David Moye is truly one-of-a-kind, as you’ll see in our interview. Aptly referred to as the Czar of Bizarre, David has been writing about “weird” news for 20 years, most recently for the Huffington Post. Before that he was reading palms as a professional psychic and dabbling in PR. If you have a client with some truly weird news, be sure to read this interview for some of David’s specific best pitch advice.
1. What publications/ outlets are you currently reporting for?
My main gig is writing weird news for Huffington Post, where I have been for 4.5 years.
2. What topics/ beats/ stories are of special interest to you right now?
Weird News is a great beat because I can write a story about politics, religion, sex, paranormal, entertainment, sports, business – anything as long as it is weird. As Christmas approaches, I am looking for strange, bizarre and wacky products for my annual weird Christmas gift guide.
3. Please provide a brief bio.
I grew up in La Mesa, California, where I still live. I like music, ocean swimming, songwriting, bad films, food, and long walks. I am a former professional psychic who still does reads palms after a couple of beers. I can’t imagine not being a writer because my abilities are limited at everything else. Family is very important to me. My wife and kids are my rocks of Gibralter.
4. Why did you become a journalist?
There are people who like to write and those who have to write. The ones who have to write become writers. I was always compelled to express myself. Whether I have anything worth of expressing is up to you.
5. What stories (or project) of yours are you most proud of and why?

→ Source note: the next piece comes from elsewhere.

First-principles data

At the r²SCAN level, YCuOTe in P4/nmm shows a calculated density of 6.599 g cm⁻³, a mean nearest-neighbour (NN) spacing of 2.455 Å, a unit-cell parameter a of 3.983 Å, a cell length c of 9.391 Å and an average distance from the Y site to its 4 nearest neighbors of 2.261 Å. According to r²SCAN, tetragonal SnMnAgCuSe4 in #82 has a calculated density of 5.426 g cm⁻³, a mean nearest-neighbour (NN) spacing of 2.476 Å, a unit-cell parameter a of 5.885 Å, a cell length c of 11.68 Å and an average distance from the Mn site to its 4 nearest neighbors of 2.555 Å. According to r²SCAN, ZnO2 in Pa-3 (-3% biaxial strain in the (001) plane) has a calculated density of 5.770 g cm⁻³, a mean nearest-neighbour (NN) spacing of 1.662 Å, a shortest Zn–neighbor distance in the first coordination shell of 2.037 Å, a longest Zn bond length in the first coordination shell of 2.146 Å and a lattice strain Δd/d_0 of the (001) planes of 2.988 %. In the lab, unstrained ZnO2 (cubic, Pa-3) shows a density of 5.6 g/cm³ (X-ray density, Z = 4). At the r²SCAN level, rhombohedral GaN in #160 shows a calculated density of 6.113 g cm⁻³, a mean nearest-neighbour (NN) spacing of 1.947 Å, a unit-cell parameter a of 3.181 Å, a cell length c of 38.92 Å and an average distance from the Ga site to its 4 nearest neighbors of 1.948 Å. Experiment gives GaN (hexagonal, P63mc) a density of 6.07 g/cm³. According to HSE, tetragonal PdCs2H4 in #139 has a calculated density of 3.543 g cm⁻³, a mean nearest-neighbour (NN) spacing of 2.087 Å, a unit-cell parameter a of 6.424 Å, a cell length c of 8.546 Å and an average distance from the Cs site to its 8 nearest neighbors of 3.180 Å. According to r²SCAN, La2O3 in Pbcn has a calculated density of 6.272 g cm⁻³, a mean nearest-neighbour (NN) spacing of 2.388 Å, a unit-cell parameter a of 8.922 Å, a b lattice parameter of 6.190 Å, a cell length c of 6.248 Å and an average distance from the La site to its 6 nearest neighbors of 2.458 Å. When La2O3 (P-3m1) is measured, the density is 6.51 g/cm³ (theoretical full density). According to r²SCAN, hexagonal NiPdAs in #189 has a calculated density of 9.644 g cm⁻³, a mean nearest-neighbour (NN) spacing of 2.429 Å, a unit-cell parameter a of 6.172 Å, a cell length c of 3.759 Å and an average bond length from Pd to its 11 closest atoms of 2.762 Å. In the lab, NiPdAs (majakite) shows a density of 10.5 g/cm³ (calculated from cell, X-ray). According to r²SCAN, tetragonal Ga3Fe4 in #139 has a calculated density of 7.943 g cm⁻³, a mean nearest-neighbour (NN) spacing of 2.526 Å, a unit-cell parameter a of 3.097 Å, a cell length c of 18.86 Å and an average distance from the Ga site to its 14 nearest neighbors of 2.765 Å. At the r²SCAN level, rhombohedral AuRb2F in #166 shows a calculated density of 5.303 g cm⁻³, a mean nearest-neighbour (NN) spacing of 3.016 Å, a unit-cell parameter a of 4.285 Å, a cell length c of 22.86 Å and an average distance from the F site to its 6 nearest neighbors of 2.894 Å. At the r²SCAN level, YInSi2O7 in C2 shows a calculated density of 4.498 g cm⁻³, a mean nearest-neighbour (NN) spacing of 1.730 Å, a unit-cell parameter a of 6.776 Å, a b lattice parameter of 8.781 Å, a cell length c of 4.711 Å and a β (conventional cell) of 101.6 °. According to GGA-PBEsol, tetragonal CdLiCs2F6 in #139 has a calculated density of 5.134 g cm⁻³, a mean nearest-neighbour (NN) spacing of 2.334 Å, a unit-cell parameter a of 6.117 Å, a cell length c of 8.629 Å and an average distance from the Li site to its 6 nearest neighbors of 2.154 Å. At the GGA-PBEsol level, hexagonal Ga2Sc in #191 shows a calculated density of 5.931 g cm⁻³, a unit-cell parameter a of 4.313 Å and a cell length c of 3.204 Å. At the r²SCAN level, Au2AgZn in P4/mmm (at 6 GPa) shows a calculated density of 14.87 g cm⁻³ and a mean nearest-neighbour (NN) spacing of 2.714 Å. At the r²SCAN level, tetragonal Lu2SiSe in #123 shows a calculated density of 8.400 g cm⁻³, a mean nearest-neighbour (NN) spacing of 2.820 Å, a unit-cell parameter a of 4.002 Å, a cell length c of 5.640 Å and an average distance from the Lu site to its 6 nearest neighbors of 2.827 Å. According to GGA-PBEsol, Fe2Zn2OS3 in C222 has a calculated density of 4.698 g cm⁻³, a mean nearest-neighbour (NN) spacing of 2.120 Å, a unit-cell parameter a of 4.953 Å, a b lattice parameter of 4.987 Å, a cell length c of 10.15 Å and an average distance from the S site to its 4 nearest neighbors of 2.224 Å. At the r²SCAN level, NbIrGe in P-6m2 shows a calculated density of 12.85 g cm⁻³, a mean nearest-neighbour (NN) spacing of 2.617 Å, a unit-cell parameter a of 4.311 Å, a cell length c of 2.873 Å and an average distance from the Nb site to its 14 nearest neighbors of 2.874 Å.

OK, be careful of asking this to a weird news journalist because a lot of my best stories also happen to be those that skirt the lines of taste. I am very proud of the work I did on Catarina Migliorini, a Brazilian woman who participated in an online auction of her virginity.
I also enjoyed writing this story about how the creator of the board game Operation needs an operation himself. As a result of my story, this man – who had been ignored by history – got a chance to see how much the world loved his creation:
Really enjoy doing the weird gift guides because it allows me to be funny in a way I can’t in a traditional news story:
As for stories I wish I had written? Just check out HuffPost Weird News. We have a staff of writers whose talents I envy. Each day, one of my fellow writers has a story that I wish I had written:
6. What’s the best pitch you ever got?
It’s hard to think of perfect pitches. I can’t think of one offhand. A perfect pitch is funny without trying too hard, has a unique angle that can be easily explained in a few sentences and has compelling visuals without a lot of muckity much (watermarks really suck).
A good pitch has no quotes that begin “we are so excited.”
7. What are some tips for people who want to pitch you a story?
Be familiar with my work. Be aware that weird news is, by its nature, outrageous. Therefore, you have to craft a pitch with that in mind (and not just paste a boilerplate pitch). Be aware that the first three letters of my alphabet are WTF, not ABC. I’m more inclined to listen to a pitch if you’re upfront that your client is a delusional idiot rather than making it sound like they are Gandhi reincarnated. If you tell me your client is a great interview it makes me think that they won’t say anything interesting. A better bet is to tell me your client has no filter and tends to speak without thinking.
Good photos are crucial for any story and should be upfront in any pitch. HARO does strip out photos but if you have good ones, let me know. But don’t send a huge zip file or dropbox link with hundreds of photos I have to sift through.
If you have photos, make sure you title them something that explains what they are when I do a search. Sometimes I have to go back to a photo and scroll through a bunch titled “IMG.”
Create unique angles to stories. I’ve done this for 20 years so I’ve heard it all and always like something new.
Attempt to engage me about non-work topics. Friendships are a good thing regardless of the business.
8. When do you prefer to be pitched? How much lead-time, or what days/times are most appropriate?
I’m pretty open most days, but prefer email. If you’re trying to reach out via social media, that’s fine, use Facebook, not Twitter. If a story is good, I can turn it around quickly, but start pitching me for my gift guides six weeks in advance. I do gift guides for Halloween, Xmas, V-day, Moms Day, and Dads Day. If you make fun of the product behind the client’s back, it’s probably a good fit for me.
9. What’s something most people don’t know about you?
I have worked as a publicist and recognize how hard it is. In many ways, it’s harder than journalism. PR is the only professional career where your client knows more than you. A person wouldn’t tell a doctor, “I don’t care if it’s an ankle sprain, you’re removing my spleen! Got it?”